Water (H2O) is a compound of Hydrogen and Oxygen in the molar ratio of 2:1 with a covalent bond between the Hydrogen and Oxygen atoms. This means that there are more Hydrogen atoms than Oxygen atoms in water. Here's where things get interesting. Hydrogen atoms are the smallest of all the elements. In fact, an Oxygen atom is 16 times heavier than a Hydrogen atom. This difference affects the ionic balance of a water molecule. Let's explore this further.
The Oxygen molecules have more electrons than the hydrogen atoms, leaving the Oxygen atom slightly negatively charged and the Hydrogen atoms slightly positively charged. Because of this, even though the net charge of a water molecule is zero, water is polar. We'll soon see why this is important to understand the interaction between salt and water.
Common salt is Sodium Chloride (NaCl), an ionic compound of sodium and chlorine elements. The bond between the Sodium and Chlorine atoms is formed by the Sodium atom donating one electron to the Chlorine atom, and this bond is highly electronegative.
The electropositive Sodium atom (Na) in the salt molecule is attracted to the slightly negatively charged oxygen atom in the water molecules. The electronegative Chlorine atom (Cl-) in the salt molecule is attracted to the slightly positively charged Hydrogen atoms in the water molecule. This makes for a fascinating physical interaction between salt and water molecules. The Sodium and Chlorine ions separate to interact with the water molecules. However, they do not form any bonds. This is how salt is dissolved in water.
Now we understand how sea salt solutions work.
Seawater consists of 96.5% water, 2.5% salt, and trace amounts of other compounds. There are roughly 28 grams of salt per liter. Knowing that the molecular mass of common salt is 58.4, 1 mole of NaCl is 58.4 grams. Now, let's calculate the number of moles in seawater. That will be 28 grams / (58.4 grams per mole), which is 0.479 miles. Using this, we can calculate the molarity of salt in seawater. M = 0.479 moles / 1L seawater = 0.479 M
1. Why are salt and water a solution?
Salt dissolves in water to form a solution.

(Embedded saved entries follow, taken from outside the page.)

Relaxed structures: CeMo2CSi2

In strained CeMo2CSi2, one Ce atom in 4 was replaced by La or Lu. All runs used one cell of 24 atoms, in which the atoms and the lattice normal to the strained plane relaxed.

CeMo2CSi2 (Cmmm), under +1% of biaxial strain in the (110) plane (on the ordered crystal's own axes), relaxed in PBEsol (VASP):
{"group": "Cmmm", "cell": {"a": 5.869, "b": 5.974, "c": 5.351}, "sites": [["C", "2a", 0, 0, 0], ["Ce", "2d", 0, 0, 0.5], ["Mo", "4e", 0.25, 0.25, 0], ["Si", "4l", 0, 0.5, 0.2799]]}

La substituting for Ce in CeMo2CSi2 (Cmmm), under +1% of biaxial strain in the (110) plane (on the ordered crystal's own axes), 1 in 4, relaxed in PBEsol (VASP):
{"group": "Fmmm", "cell": {"a": 10.701, "b": 11.785, "c": 11.949}, "sites": [["C", "8f", 0.25, 0.25, 0.25], ["C", "8g", 0.2463, 0, 0], ["Ce", "4a", 0, 0, 0], ["Ce", "8c", 0, 0.25, 0.25], ["La", "4b", 0, 0, 0.5], ["Mo", "32p", 0.2482, 0.125, 0.1251], ["Si", "16n", 0.1106, 0, 0.2499], ["Si", "16o", 0.1107, 0.2497, 0]]}

Lu substituting for Ce in CeMo2CSi2 (Cmmm), under +1% of biaxial strain in the (110) plane (on the ordered crystal's own axes), 1 in 4, relaxed in PBEsol (VASP):
{"group": "Fmmm", "cell": {"a": 10.701, "b": 11.702, "c": 11.949}, "sites": [["C", "8f", 0.25, 0.25, 0.25], ["C", "8g", 0.2417, 0, 0.5], ["Ce", "4a", 0, 0, 0], ["Ce", "8c", 0, 0.25, 0.25], ["Lu", "4b", 0, 0, 0.5], ["Mo", "32p", 0.2472, 0.1247, 0.3753], ["Si", "16n", 0.11, 0, 0.2482], ["Si", "16o", 0.11, 0.2486, 0]]}
Relaxed structures from a DFT study of P substituting for Ni at the coincidence interface of NiAl(110) with Si-terminated 3C-SiC(111)

They can include metastable forms and reference structures, such as a clean host or a free molecule. Learned potentials proposed many of the starting structures, and made any amorphous part.

A periodic cell (Al60C56Ni59PSi56), relaxed in r2SCAN with the first 48 atoms held:
232
Lattice="0 8.0993 0 -14.3177 0 0 -0.8607 0.5559 22.5271" pbc="T T T"
Ni -14.124 4.299 0.047
Ni -2.781 4.528 0.047
Al -9.763 6.338 0.011
Al -7.002 6.496 0.005
Ni -11.021 0.296 0.065
Ni -5.818 0.423 0.099
Ni -11.247 4.211 0.06
Ni -5.642 4.622 0.052
Ni -8.423 0.362 0.175
Si -0.983 2.911 19.941
Si -4.018 3.498 19.939
Si -2.995 0.574 19.981
Si -6.059 1.154 20.046
Si -12.248 2.318 19.992
Si -7.07 4.089 19.998
Si -10.185 4.643 19.998
Si -13.252 5.197 19.985
Si -1.98 5.768 19.963
Si -5.034 6.35 19.972
Si -8.126 6.944 19.963
Si -11.228 7.547 19.997
Si -14.271 8.115 19.969
Si -9.154 1.729 20.083
C -5.705 2.917 20.533
C -12.92 6.954 20.512
C -13.958 1.771 20.632
C -2.678 2.324 20.575
C -11.867 4.051 20.627
C -14.94 4.632 20.563
C -3.672 5.217 20.558
C -6.752 5.821 20.614
C -9.829 6.373 20.64
C -1.64 7.537 20.566
C -7.776 0.564 20.729
C -10.888 1.192 20.685
C -8.787 3.513 20.653
C -4.682 8.102 20.661
Ni -14.864 0.825 22.399
Ni -3.714 1.017 22.411
Al -13.605 2.851 22.443
Al -10.721 2.905 22.385
Al -2.242 3.004 22.447
Ni -9.293 4.966 22.406
Al -13.447 6.874 22.447
Al -7.948 3.015 22.503
Al -5.167 3.062 22.468
Al -2.092 6.977 22.46
Al -5.022 7.127 22.519
Al -1.282 0.384 1.836
Al -12.691 0.337 1.91
Al -4.185 0.431 1.937
Ni -14.185 2.377 1.924
Ni -2.783 2.433 1.883
Ni -5.649 2.461 1.937
Ni -14.109 6.432 1.863
Ni -11.244 6.394 1.927
Ni -2.701 6.477 1.933
Ni -11.277 2.336 1.971
Ni -8.477 2.398 1.968
Al -12.708 4.385 1.976
Al -9.843 4.396 1.989
Al -1.288 4.432 1.956
Al -7.053 4.452 1.989
Al -4.184 4.472 1.99
Ni -8.43 6.47 2.033
Ni -5.605 6.514 2.021
Al -9.856 0.359 2.094
Al -7.044 0.416 2.102
Ni -14.179 0.412 3.878
Ni -2.713 0.383 3.891
Al -1.32 2.415 3.946
Al -1.256 6.48 3.936
Ni -11.328 0.428 4.037
Ni -5.579 0.385 4.01
Al -12.754 2.413 3.969
Al -9.868 2.428 4.035
Al -7.019 2.437 4.04
Al -4.167 2.428 3.986
Ni -14.171 4.433 3.964
Ni -11.311 4.431 3.99
Ni -8.449 4.459 4.011
Ni -5.6 4.472 3.991
Ni -2.722 4.464 3.982
Al -12.733 6.474 3.978
Al -9.907 6.464 4.048
Al -7.02 6.47 4.044
Al -4.141 6.483 3.984
Ni -8.451 0.389 4.099
Al -1.291 0.412 5.932
Al -12.783 0.419 5.997
Al -9.907 0.424 6.048
Al -4.131 0.412 5.97
Ni -14.208 2.441 5.98
Ni -11.342 2.47 6.026
Ni -2.738 2.457 6.035
Al -4.171 4.448 5.991
Al -12.771 4.477 5.994
Al -9.884 4.465 6.035
Al -1.283 4.46 5.97
Ni -14.196 6.483 6.005
Ni -8.437 6.493 6.04
Ni -5.575 6.477 6.025
Ni -2.701 6.467 5.982
Al -6.986 0.414 6.053
Ni -8.434 2.408 6.086
Ni -5.567 2.426 6.082
Al -7.026 4.446 6.06
Ni -11.361 6.51 6.104
Ni -2.712 0.345 7.935
Ni -2.714 4.492 7.945
Ni -8.439 0.424 8.024
Ni -5.521 0.365 8.028
Ni -14.22 0.457 8.003
Ni -11.336 0.499 8.039
Al -1.359 2.439 8.028
Al -12.835 2.457 8.007
Ni -11.385 4.406 8.009
Ni -14.22 4.48 8.036
Al -9.898 6.505 8.017
Al -4.111 6.465 8.003
Al -1.272 6.498 8.046
Al -6.977 2.45 8.136
Al -4.125 2.414 8.133
Al -9.88 2.487 8.072
Ni -8.493 4.503 8.122
Ni -5.558 4.467 8.057
Al -12.791 6.518 8.092
Al -7.008 6.493 8.067
Al -6.955 0.386 10.039
Al -4.104 0.366 10.022
Al -1.377 0.436 9.986
Al -12.857 0.486 9.995
Al -9.778 0.688 10.012
Ni -14.376 2.505 10.037
Ni -11.544 2.479 10.043
Al -4.126 4.42 10.012
Al -1.383 4.438 10.003
Al -12.842 4.523 10.025
Al -7.01 4.576 10.045
Ni -5.436 6.457 10.012
Al -9.951 4.483 10.063
Ni -2.66 6.401 10.061
Ni -8.526 6.67 10.069
Ni -8.364 2.503 10.201
Ni -5.523 2.343 10.284
Ni -14.285 6.616 10.267
P -11.053 6.793 10.386
Ni -2.772 2.342 10.836
Si -12.19 2.276 12.324
Si -2.045 5.786 12.329
Si -5.114 6.335 12.317
Si -6.074 1.147 12.43
Si -9.105 1.717 12.418
Si -0.929 2.85 12.353
Si -13.271 5.193 12.431
Si -8.155 6.882 12.38
Si -14.247 7.982 12.399
Si -3.017 0.536 12.464
Si -4.094 3.43 12.479
Si -7.151 3.989 12.481
Si -10.184 4.581 12.517
Si -11.181 7.426 12.596
C -10.833 1.111 13.039
C -13.901 1.669 12.995
C -2.668 2.296 13.041
C -0.663 4.606 13.014
C -3.734 5.192 13.021
C -4.725 8.065 13.042
C -7.775 0.534 13.06
C -5.771 2.865 13.12
C -8.828 3.43 13.145
C -11.9 4.008 13.077
C -6.785 5.753 13.063
C -12.887 6.896 13.129
C -1.651 7.491 13.057
C -9.814 6.316 13.158
Si -13.923 1.702 14.915
Si -2.678 2.298 14.947
Si -0.649 4.604 14.919
Si -3.717 5.191 14.925
Si -1.656 7.495 14.947
Si -4.726 8.071 14.941
Si -7.784 0.549 14.96
Si -10.85 1.132 14.961
Si -5.758 2.868 15.001
Si -8.818 3.439 15.016
Si -11.892 4.019 14.967
Si -6.772 5.763 14.953
Si -9.822 6.333 15.018
Si -12.901 6.908 14.999
C -1.312 1.143 15.545
C -13.599 3.446 15.55
Relaxed structures from a DFT study of K on B's site in BN (P63/mmc)

They can include metastable forms and reference structures, such as a clean host or a free molecule. Learned potentials proposed many of the starting structures, and made any amorphous part.

A periodic cell (B99KN100, charge -2), relaxed in r2SCAN+rVV10:
200
Lattice="12.5026 0 0 6.2513 10.8276 0 0 0 13.0573" pbc="T T T"
K 12.905 1.67 0.584
N 10.001 7.214 1.517
N 12.501 7.216 1.545
B 11.25 7.936 1.533
N 11.252 9.38 1.537
N 6.244 0.719 1.575
N 8.753 5.049 1.644
B 7.502 5.772 1.65
B 10.005 5.769 1.598
N 15 7.21 1.607
B 8.751 7.94 1.605
B 13.753 7.937 1.579
N 13.749 9.379 1.573
B 12.502 10.102 1.565
N 3.756 0.722 1.726
N 8.73 0.72 1.713
B 4.996 1.439 1.652
B 7.501 1.436 1.651
N 4.989 2.884 1.696
N 7.505 2.886 1.656
B 6.249 3.602 1.664
B 8.777 3.598 1.74
N 3.746 5.041 1.718
N 6.249 5.048 1.665
N 11.251 5.059 1.686
N 13.759 5.054 1.737
B 4.997 5.773 1.689
B 12.503 5.774 1.666
B 15.001 5.769 1.675
N 5.004 7.218 1.691
N 7.501 7.217 1.656
B 16.249 7.939 1.684
N 8.76 9.374 1.692
N 16.243 9.363 1.733
B 10.003 10.101 1.662
B 15.007 10.105 1.674
B 3.724 3.591 1.834
B 6.257 7.963 1.761
N 11.2 0.689 1.944
B 10.029 1.409 1.889
N 10.021 2.899 1.935
B 17.49 10.143 1.901
N 6.275 9.391 1.95
N 2.488 2.876 2.118
B 11.265 3.663 2.146
B 7.558 10.086 2.152
B 2.559 1.387 2.254
B 13.736 3.683 2.258
N 1.491 0.568 2.72
N 12.489 3.168 2.718
B 1.238 0.715 4.356
B 12.486 2.887 4.352
N 12.491 1.442 4.716
N 13.767 3.62 4.849
B 3.735 0.744 4.912
B 6.254 0.734 4.94
B 8.768 0.737 4.941
B 11.289 0.749 4.85
N 2.511 1.459 4.851
B 2.49 2.887 4.937
B 10.012 2.899 4.934
N 11.233 3.622 4.859
B 11.25 5.041 4.906
B 13.758 5.037 4.922
N 12.505 5.78 4.892
B 10.003 7.225 4.939
B 12.506 7.218 4.897
N 11.255 7.948 4.897
N 13.756 7.947 4.918
B 6.26 9.396 4.945
B 8.735 9.397 4.906
B 11.248 9.396 4.887
B 13.76 9.394 4.912
N 7.498 10.092 4.867
N 10.002 10.114 4.879
N 12.505 10.115 4.901
N 15.006 10.114 4.943
N 5.007 1.454 4.982
N 7.504 1.454 4.954
N 10.001 1.454 4.95
B 5 2.897 5.007
B 7.505 2.898 4.973
N 6.253 3.619 4.988
N 8.746 3.622 4.994
B 3.753 5.057 5.021
B 6.254 5.061 4.985
B 8.754 5.06 4.972
N 5.005 5.782 5.006
N 7.502 5.782 4.974
N 10.001 5.785 4.966
N 15.009 5.784 5.005
B 5.006 7.227 4.999
B 7.503 7.226 4.976
B 15.009 7.224 4.964
N 6.253 7.939 5.011
N 8.755 7.943 4.965
N 16.257 7.947 4.984
B 16.269 9.4 4.957
N 17.506 10.11 4.96
N 3.757 3.619 5.053
N 1.246 0.718 8.03
N 11.247 0.718 8.044
B 2.494 1.439 8.039
B 12.498 1.441 7.992
N 12.498 2.885 8.035
B 13.746 3.604 8.043
B 7.496 10.104 8.044
N 3.747 0.718 8.097
N 8.746 0.717 8.129
B 4.995 1.439 8.13
B 7.497 1.439 8.145
B 9.999 1.439 8.07
N 2.496 2.884 8.082
N 9.998 2.884 8.096
B 3.744 3.604 8.128
B 8.749 3.604 8.134
B 11.249 3.604 8.055
N 11.248 5.05 8.105
N 13.748 5.05 8.108
B 9.999 5.77 8.129
B 12.498 5.77 8.105
B 14.997 5.77 8.138
N 9.998 7.215 8.144
N 12.498 7.215 8.14
B 6.246 7.938 8.133
B 8.747 7.938 8.124
B 11.248 7.936 8.131
B 13.747 7.936 8.143
B 16.248 7.937 8.149
N 6.246 9.38 8.092
N 8.748 9.38 8.097
N 11.248 9.38 8.134
N 16.248 9.38 8.13
B 9.996 10.102 8.098
B 12.497 10.101 8.139
B 14.998 10.102 8.129
B 17.499 10.103 8.065
N 6.247 0.717 8.155
N 4.996 2.883 8.164
N 7.497 2.883 8.171
B 6.246 3.604 8.172
N 3.745 5.049 8.168
N 6.247 5.049 8.192
N 8.748 5.049 8.162
B 4.996 5.771 8.174
B 7.498 5.771 8.168
N 4.996 7.215 8.17
N 7.497 7.215 8.157
N 14.997 7.215 8.162
N 13.747 9.38 8.152
N 12.494 1.45 11.018
B 1.249 0.723 11.095
B 12.494 2.903 11.102
B 11.24 0.726 11.163
N 2.492 1.451 11.228
N 11.25 3.616 11.249
N 13.746 3.615 11.233
N 7.496 10.116 11.238
B 3.748 0.729 11.34
N 9.999 1.452 11.283
B 2.5 2.897 11.268
B 9.996 2.896 11.313
B 11.249 5.062 11.348
B 13.75 5.063 11.345
B 6.245 9.39 11.301
B 8.748 9.392 11.339
N 17.5 10.115 11.277
B 6.248 0.73 11.435
B 8.749 0.73 11.391
N 4.995 1.452 11.413
N 7.499 1.453 11.437
B 4.997 2.896 11.43
B 7.499 2.896 11.448
N 3.743 3.615 11.389
N 8.751 3.616 11.414
B 3.748 5.061 11.431
B 8.749 5.061 11.432
N 10 5.782 11.406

2. What kind of mixture are salt and water?
When salt and water are mixed together, salt dissolves in water and becomes uniformly distributed in the mixture, thus making it a homogeneous mixture.
3. What solution do salt and water make?
Salt and water form a homogeneous solution when combined.
4. Is saltwater a homogeneous mixture?
Yes, salt dissolves in water and is combined uniformly to form a homogeneous mixture.